At CSW, the “Agreed Conclusions” are the main negotiated outcome documents adopted annually, offering a clear analysis of the priority theme and providing specific policy recommendations for UN Member States and stakeholders. This year, the United States proposed 8 amendments to the document that were designed to narrow the document’s scope and remove trans and gender diverse people from global gender equality frameworks.
Their argument was that it contained “ambiguous language promoting gender ideology” and references to sexual and reproductive health that could “imply abortion rights”.
On the first day of CSW70, the Agreed Conclusions (E/CN.6/2026/L.2) were adopted, with all 8 U.S. amendments rejected — a watershed moment, as the adopted text retains critical language on diversity and intersecting forms of discrimination, one of the few explicit entry points for trans and gender diverse people within UN gender equality frameworks. This passed by recorded vote rather than consensus: 37 in favor, 1 against, with 6 abstentions. Watch the full Agreed Conclusions vote and adoption.
However, the fight did not end there.
On the final day of CSW70, the United States introduced a last-minute draft resolution seeking to retroactively redefine “gender” based on Annex IV of the Beijing Declaration, which refers only to “men” and “women.” This move was widely condemned by feminist civil society and Member States as a misinterpretation of the Beijing Platform for Action.
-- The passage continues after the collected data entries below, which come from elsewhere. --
# Neural-network predictions for materials that may not exist (not simulated directly)

ML-r2SCAN run on Na3AlS3 (P21/c) finished: estimated gap slope with log volume = -4.38 eV
ML-r2SCAN run on O1 Sc2 Se2 (Pnma) finished: estimated gap slope with log volume = 2.24 eV
ML-r2SCAN run on B3 Cl1 O9 Pd5 (P1̄) finished: estimated gap slope with log volume = -1.86 eV
ML-r2SCAN+U run on Sr3La10Mn6B3CO33 (P21) finished: estimated gap slope with log volume = 0.88 eV
ML-r2SCAN run on magnesium titanium nitride MgTiN₂ (I4̄2d) finished: estimated gap slope with log volume = 0.20 eV
ML-r2SCAN+rVV10 run on CuYF5 (C2/c) finished: estimated gap slope with log volume = 0.87 eV
ML-r2SCAN run on O5 Sb3 (Cc) finished: estimated gap slope with log volume = 0.41 eV
ML-r2SCAN+U run on Al3 O9 Sc1 Sr3 (R3̄) finished: estimated gap slope with log volume = -4.96 eV
ML-r2SCAN+rVV10 run on F6 Ge1 Hg2 (R3m) finished: estimated gap slope with log volume = 0.67 eV
ML-r2SCAN run on B3 Bi2 Fe1 Ni3 O12 (Ccc2) finished: estimated gap slope with log volume = 1.37 eV
ML-r2SCAN run on Ag2 K2 S4 Si1 (Fddd) finished: estimated gap slope with log volume = -1.17 eV
ML-r2SCAN run on ScK2AlS6 (C2/c) finished: estimated gap slope with log volume = -0.18 eV
ML-r2SCAN run on Al1 As1 Ge4 Mn6 O18 (P2₁/c) finished: estimated gap slope with log volume = -0.51 eV
ML-r2SCAN+U run on NiInAlO4 (P2221) finished: estimated gap slope with log volume = -3.33 eV
ML-r2SCAN+rVV10 run on barium gadolinium cadmium oxide Ba₄Gd₂Cd₃O₁₀ (Cmc2₁) finished: estimated gap slope with log volume = -0.29 eV
ML-r2SCAN run on magnesium hafnium fluoride MgHfF₆ (Fm3̄m) finished: estimated gap slope with log volume = -3.04 eV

Estimates from a network trained on simulations for known or invented materials (not first-principles results):

When C34H32I4CuMo6O2 (P-1, #2) is calculated with ML-r²SCAN+rVV10, the estimated energy band gap is 0.28 eV.
We ran ML-r²SCAN+rVV10 on Zn4Ba5Si2Ge4N14 (P21, #4) and found that its estimated energy band gap is 2.42 eV.
When InAl5CaBa4 (P-6m2, #187) is calculated with ML-r²SCAN, the estimated energy band gap is 0.00 eV.
We ran ML-r²SCAN on Zn5TiSc4 (P4/mmm, #123) and found that its estimated energy band gap is 0.00 eV.
We ran ML-r²SCAN on MoBa6N (R-3, #148) and found that its estimated energy band gap is 0.00 eV.
When Ni9SrAs5 (P63/mmc, #194) is calculated with ML-r²SCAN, the estimated energy band gap is 0.00 eV.
We ran ML-r²SCAN on TaSrRbSe4 (P-1, #2) and found that its estimated energy band gap is 2.36 eV.
When Co2Y2Se5 (C2/m, #12) is calculated with ML-r²SCAN+rVV10, the estimated energy band gap is 0.44 eV.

# Approximate values from a learned model for materials that may not exist

Calculations on Ru (0001) on rhombohedral perovskite-type LaAlO$_{3}$ (10$\bar{1}$0) with ML-r²SCAN+rVV10 yield a spacing of 1.78 Å. Calculations on BaCuAg$_{2}$In$_{4}$ (R$\bar{3}$m, no. 166) with ML-r2SCAN yield an interband ε2 (3 eV) of 11.7. Calculations on CoPTe (Pbca, no. 61) with ML-r2SCAN yield a gap slope with pressure of -1 meV/GPa. Calculations on Mg (0001)/Rb$_{2}$S$_{3}$ (110) with ML-r²SCAN+rVV10 yield an interface dipole of 0.95 eV.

the (210) NaInSe₂ surface in Pna2₁, #33 was studied in ML-r2SCAN, where its ionization potential equals 5.63 eV.
Within ML-r2SCAN+rVV10, the (203̄) Y₆Mg₃O₂P₂Se₆F₂ surface in P1̄, #2 is found to have an ionization potential of 4.94 eV.
the (201̄) CoNiO₂ surface in C2/m, #12 was studied in ML-r2SCAN, where its ionization potential equals 4.26 eV.
the (011̄2) ScPa₂InO₈ surface in R32, #155 was studied in ML-r2SCAN, where its ionization potential equals 6.73 eV.
The (010) surface of Zn2AlPN4 in Aem2 was studied in ML-r2SCAN, where its ionization potential equals 5.31 eV.
the (100) Ag₄(SO₄)Se surface in P2₁3, #198 was studied in ML-r2SCAN, where its ionization potential equals 6.39 eV.
The (110) surface of Sr2SiS4 in P21/m was studied in ML-r2SCAN+rVV10, where its ionization potential equals 4.88 eV.
the (0001) cadmium cyanamide surface in P6₃/mmc, #194 was studied in ML-r2SCAN, where its ionization potential equals 5.24 eV.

ML estimates for known or invented materials

Ti₂₃.₂Ca₈.₁Sr₃.₃Nb₂.₂O₆₃.₂ glass was studied in ML-r2SCAN+rVV10 (remark: a learned potential made the glass), where its formation energy equals -3.34 eV/atom. amorphous Ta54Y25Hf12Al9 oxide was studied in ML-r2SCAN+rVV10 (remark: a learned potential made the glass), where its formation energy equals -3.34 eV/atom. Within ML-DFT-r2SCAN, non-crystalline CoFeZn (atomic ratio Co:Fe:Zn = 43:40:17) (remark: a learned potential made the glass) is found to have a formation energy of 0.07 eV/atom. Within ML-r2SCAN+rVV10, amorphous Zn39Si27Fe24Sn10 oxide (remark: a learned potential made the glass) is found to have a formation energy of -2.17 eV/atom.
| crystal | space group | case | theory | remark | result |
|---|---|---|---|---|---|
| a-Ta0.25Te0.51Se0.24 | - | - | ML-r2SCAN+rVV10 | a learned potential made the glass | density 6.71 g/cm³ |
| amorphous silicon-boron-nitrogen-hydrogen (15 at.% Si, 16 at.% B, 34 at.% N and 35 at.% H, 1.950 g/cc) | - | - | ML-DFT (r2SCAN) | a learned potential made the glass | static dielectric constant 5.24 |
| TaBPd2 | I4/mmm, #139 | - | ML-DFT (r2SCAN) | - | formation energy -0.27 eV per atom |
| KNa4CoO7 | Pcca, #54 | T/K = 300 | ML-r2SCAN+U | - | isotopically pure lattice thermal conductivity 1.66 W/(m K) |
| InZr2Te4 | P2/m, #10 | vacancy-mediated Te self-diffusion, path: the easiest | ML-r2SCAN+rVV10 on a learned potential's paths | - | migration barrier 1.11 eV |
| Ca5Mn5Si3O14F4 | C2, #5 | - | ML-DFT (r2SCAN) | - | electronic permittivity 3.12 |
| amorphous Al72Y28 oxide | - | - | ML-hybrid DFT (HSE06) | a learned potential made the glass | estimated gap with tail states 5.24 eV |
| Li2Ga2GeS6 | Fdd2, #43 | - | ML-DFT (r2SCAN) | - | mean electron effective mass 1.16 electron masses |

Values estimated by a neural network for real and hypothetical materials

[ML-r2SCAN+rVV10 with HSE06 band edges] Ga(010) on LiAlO2(100) (γ-LiAlO2 structure): n-type Schottky barrier = 2.87 eV
[ML-r2SCAN meta-GGA] Na2MgSi in P-43m, #215: ε_s = 31.1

As part of the LBTI Caucus, GATE acted quickly, communicating with our members and allied organizations to oppose the resolutions. Belgium, on behalf of 26 EU Member States, successfully moved a no-action motion — blocking the resolution before a vote, and marking the second major defeat for the U.S. administration’s effort to export its domestic anti-gender agenda into multilateral spaces. Watch the last session of CSW70.
Why does protecting the definition of gender matter?
What happened at CSW70 has implications that extend far beyond a single conference room. By protecting the definition of gender, these outcomes will shape how gender is understood across the UN system and influence Member States’ national commitments. For GATE and the trans and gender diverse communities we represent, CSW was a vital advocacy moment to uphold inclusive global gender equality and women’s empowerment frameworks, ensuring that our communities do not get left behind.
Are trans rights and feminism united?
Our victories matter, but they don’t tell the whole story.
GATE’s presence at CSW70 demonstrates that trans rights and feminist advocacy are strongest when they act together. An attack on the inclusion of trans and gender diverse people within gender equality is an attack on the principle that all people, regardless of gender identity, deserve equal protection under international law.
However, not all actors within feminist spaces are allies to trans and gender diverse communities — and CSW70 made this painfully clear. During the opening of CSW70, the UN Special Rapporteur on violence against women and girls, Reem Alsalem, was among the opening speakers. She has consistently used her mandate to undermine trans rights, sex worker rights, and rights to surrogacy, and has launched smear campaigns against feminist and trans-led organizations, including GATE and our Executive Director. At CSW70, she was given a platform alongside anti-gender organizations, and her framing was echoed across parallel events featuring ‘feminist-proclaimed’ speakers hostile to trans and intersex inclusion.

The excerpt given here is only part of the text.